On Thursday, Ms. Hollis told Mr. Taylor that he waged a civil war in Liberia not because he wanted to free the Liberian people but because he was desperate to capture political power. Mr. Taylor dismissed this claim.
In his direct-examination, Mr. Taylor had testified before that court that the controversial elections of 1985 in which the then Liberian president, Samuel Doe, had cheated his political rival Jackson Doe of victory had been a major contributor to the conflict in the country. Mr. Taylor said that his National Patriotic Front of Liberia (NPFL) rebel group had aimed to oust Master Sergeant Doe and get Jackson Doe to power. In his cross-examination this week, prosecutors aimed to impeach Mr. Taylor’s credibility as a witness by suggesting that Mr. Taylor had just used Jackson Doe’s name as a public relations stunt and that his aim was to capture power himself. The former Liberian president disagreed.
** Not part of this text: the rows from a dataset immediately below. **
Computed values

Ag2Zn2Mo3O12 (P1), gap: HSE06, wavelength: 589, thickness: 500 by r2SCAN+U with independent particles and HSE06's gap -> spread of the onset of absorption between polarisations 0.24 eV, absorption coefficient at 589 nm 0.00 per μm, limiting solar efficiency of a film 500 nm thick 0.4 %, electronic permittivity by independent particles 4.31, Abbe number 21.7
zircon-type scandium vanadate (I4₁/amd, #141), Ru_V by the study of a defect (r2SCAN, along one configuration coordinate) -> width of the defect's emission band at half its height, at 300 K 0.64 eV, defect's Huang-Rhys factor 13.7
Li₁₄ZnNb₁₄O₄₂ (R3, #146), NSP calculation by r2SCAN -> density 4.53 g/cm³, cohesive energy 5.99 eV/atom
La₈Sc₇VO₂₄ (P1̄, #2) by HSE06 -> density 5.90 g/cm³, energy above competing phases 3 meV/atom
BiSc(BO₃)₂ (R3̄, #148) by G₀W₀@r2SCAN (with r2SCAN's spin-orbit coupling added) -> calculated least direct gap by G0W0 with spin-orbit coupling 5.49 eV, calculated excess of the least direct gap over the band gap by G0W0 with spin-orbit coupling 0.27 eV
TmPt2Cu (P4/mmm) by r2SCAN -> energy of formation -1.0 eV per atom
Li₄Ge₂Si₃O₁₂ (R3̄c, #167) by evGW0 from r2SCAN -> least direct gap by evGW0 7.92 eV
LuMgCuAs₂(101̄2) (P3m1, #156) by r2SCAN -> surface energy 0.7 J/m²
Sr₃Ga₄O₉ (P1̄, #2), neutral V_O, oxygen-rich environment by r2SCAN -> defect formation energy 4.3 eV
cubic antiperovskite Ca₃SbN by r2SCAN -> elongation of the equilibrium shape 1, flatness of the equilibrium shape 1, mean surface energy of the equilibrium shape 1.04 J/m², formation energy of a 5 nm particle -1.117 eV per atom, sphericity of the equilibrium shape 0.98
TaS (P63/mmc) by r2SCAN+rVV10 -> shear modulus 105 GPa, Young's modulus 272 GPa
Nb4CoSi (P4/mcc), (001) surface, no spin by PBEsol -> surface energy 2.8 J/m²
SrCa2BN3 (P4/mmm) by r2SCAN -> density 3.31 g/cm³, energy above competing phases 44 meV/atom, cohesive energy 4.96 eV/atom
Ca₂Cu₂Ge₃ (Cmcm, #63) by r2SCAN -> bulk modulus 74 GPa
Ca₂CuGa (P2₁/m, #11) by PBEsol -> bulk modulus 40 GPa
ZnSc2Se4 (Fd-3m) by HSE06 -> calculated band gap 1.0 eV [expt.: band gap 1.35 eV (powder, diffuse reflectance)]
TaW3 (Fm-3m), (110) surface, slab: large by r2SCAN -> adsorption energy of F by r2SCAN -1.552 eV
Li₃SrMnN₃ (R3̄, #148) by r2SCAN -> energy of formation -0.8 eV per atom
ottemannite Sn2S3 (Pnma), (001) surface by r2SCAN+rVV10 -> ionization potential 5.5 eV [expt.: Sn2S3 (Pnma): ionisation energy 4.66 eV (single crystal, 300 K, XPS)]
Cd₂TeSe (I4̄2d, #122) by r2SCAN -> volume 32 Å³ per atom
Er₂GaAl₃ (R3̄m, #166) by r2SCAN -> shear modulus 69 GPa, Young's modulus 164 GPa
In₂O(PO₄) (P1̄, #2) by QSGW -> calculated band gap 4.7 eV
MgZn₃Se₄ (I4̄2m, #121), Sb_Se by r2SCAN, against HSE06's band edges -> defect's donor level, below the conduction-band bottom 2.18 eV, defect's acceptor level, above the valence-band top 1.31 eV, defect's deepest level, from the nearer band edge 1.31 eV
CaHg₈Zn₇O₁₆ (C2/m, #12) by r2SCANh -> density 8.88 g/cm³, energy above competing phases 68 meV/atom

In putting her points to Mr. Taylor on Thursday, Ms. Hollis asserted that the NPFL’s “right and bounded duty to rid the people of Liberia of the despotism by whatever means at your disposal wasn’t really a true statement.” Instead, the group’s aim was to capture political power.
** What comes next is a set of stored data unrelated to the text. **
LDA gives a neutral Al vacancy (site 4 of 4) in Sc2GaAl5N8 in Cm (64-atom cell) a net spin moment of the cell of 2.998 μB and a largest spin moment on one atom of 0.461 μB.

Computed values

formula	symmetry	functional	V(300 K) from r2SCAN with phonon contributions [A^3/atom]
MgMn4S5	I4/mmm	r²SCAN, at 300 K with vibrations	17.61
yttrium thorium nitride Y₃Th₆N₈	#162	r²SCAN, at 300 K with vibrations	17.52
Computed values

K4Cl3Br [R-3m, No. 166], (0001) biaxial strain, ε = +1% by RPBE+D3 -> directionally averaged hole effective mass (harmonic mean) 2.442 mₑ
Ta2Pt2S5Se3 [Pm, No. 6] by PBE+D3(BJ) -> formation energy per atom -0.61 eV atom⁻¹
NbRu [P4/mmm], +1% uniaxial strain along [110] by r2SCAN -> density of states within about 0.2 eV of the Fermi energy 1.070 states/eV per atom, average Fermi velocity 4.930 10⁵ m/s
GaAlAsSb [I212121, No. 24] by PBEsol -> bulk elastic modulus 61 GPa
AlGa3P4 [P-43m], on the lattice of AlIn3P4 by LDA -> directionally averaged hole effective mass (harmonic mean) 0.143 mₑ
Ti5Mo2C3N4 [Cm, No. 8], (001) biaxial strain, ε = -3% by PBEsol -> density of states within about 0.4 eV of the Fermi energy 0.380 states/eV per atom, ⟨σ_∥⟩ (tension positive) -19.20 GPa
SnGeS4 [I-4, No. 82], +0.8% [100] uniaxial strain by PBE (remark: doubtful) -> directionally averaged hole effective mass (harmonic mean) 0.612 mₑ
W4SeS7 [Cm], -3% biaxial strain in the (100) plane by PBE0@PBE -> calculated smallest direct gap 2.519 eV
ZrMoN2 [P-3m1], -4.5% biaxial strain in the (0001) plane, other dimensions held by PBEsol -> density of states within about 0.2 eV of the Fermi energy 0.263 states/eV per atom
In3AlN4 [Pm, No. 6], (100) biaxial strain, ε = -0.75% by r2SCAN -> directionally averaged hole effective mass (harmonic mean) 0.278 mₑ, energy relative to the unstrained structure 1.642 meV atom⁻¹, ⟨σ_∥⟩ (tension positive) -2.295 GPa
rocksalt ScN by r2SCAN -> volume per atom 11.5 Å^3/atom [lab value: volume 10.94 Å³/atom (diffraction)]
Au3Ag3Sn2 [Pmm2], -1.6% uniaxial strain along [010] by LDA (remark: doubtful) -> density of states within about 0.2 eV of the Fermi energy 0.310 states/eV per atom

“You wanted to rid Liberia of Master Sergeant Doe because you wanted to be in power in Liberia,” Mr. Hollis put to Mr. Taylor.
“You can draw your own conclusion but I disagree,” Mr. Taylor responded.
“And Mr. Taylor had you, after Master Sergeant Doe’s death in 1991 made Jackson F Doe president, then your years of civil war wouldn’t have occurred, would they?” Ms. Hollis enquired further.
“I don’t know the basis of your conclusion, maybe from some expertise, but I disagree with your conclusion or your assumptions, or your speculations, I cannot comment on speculations. We have serious disagreements with that,” Mr. Taylor responded.
Prosecutors have been seeking to impeach Mr. Taylor’s credibility as a witness testifying in his own defense. In his cross-examination, prosecutors have not only questioned Mr. Taylor about events occurring in Sierra Leone, for which he stands charged before the Special Court for Sierra Leone, but they have sought to question him about his activities in Liberia in order to establish that the actions of rebel forces in Sierra Leone were consistent with those of the NPFL in Liberia. Prosecutors have also sought to establish that Mr. Taylor was not truthful on many issues that he discussed during his direct-examination. One of the issues covered today was to establish that Mr. Taylor was not truthful about his reasons for waging a war in Liberia. It will be for the judges to determine whether Mr. Taylor has been credible as a witness or not.
Also in court Thursday, lead prosecutor Ms. Hollis informed the court that she will need about 7-8 more days to conclude the cross-examination of Mr. Taylor.
Mr. Taylor is responding to charges that he was involved in a joint criminal enterprise with RUF rebels in Sierra Leone. Mr. Taylor has denied allegations that he supplied arms and ammunition to the rebels in return for Sierra Leone’s blood diamonds and that he helped them plan certain operations during which atrocities such as rape, murder and amputation of civilian arms were committed. From July 14 to November 10, 2009, Mr. Taylor testified in direct-examination as a witness in his own defense.
Mr. Taylor’s cross-examination continues on Monday.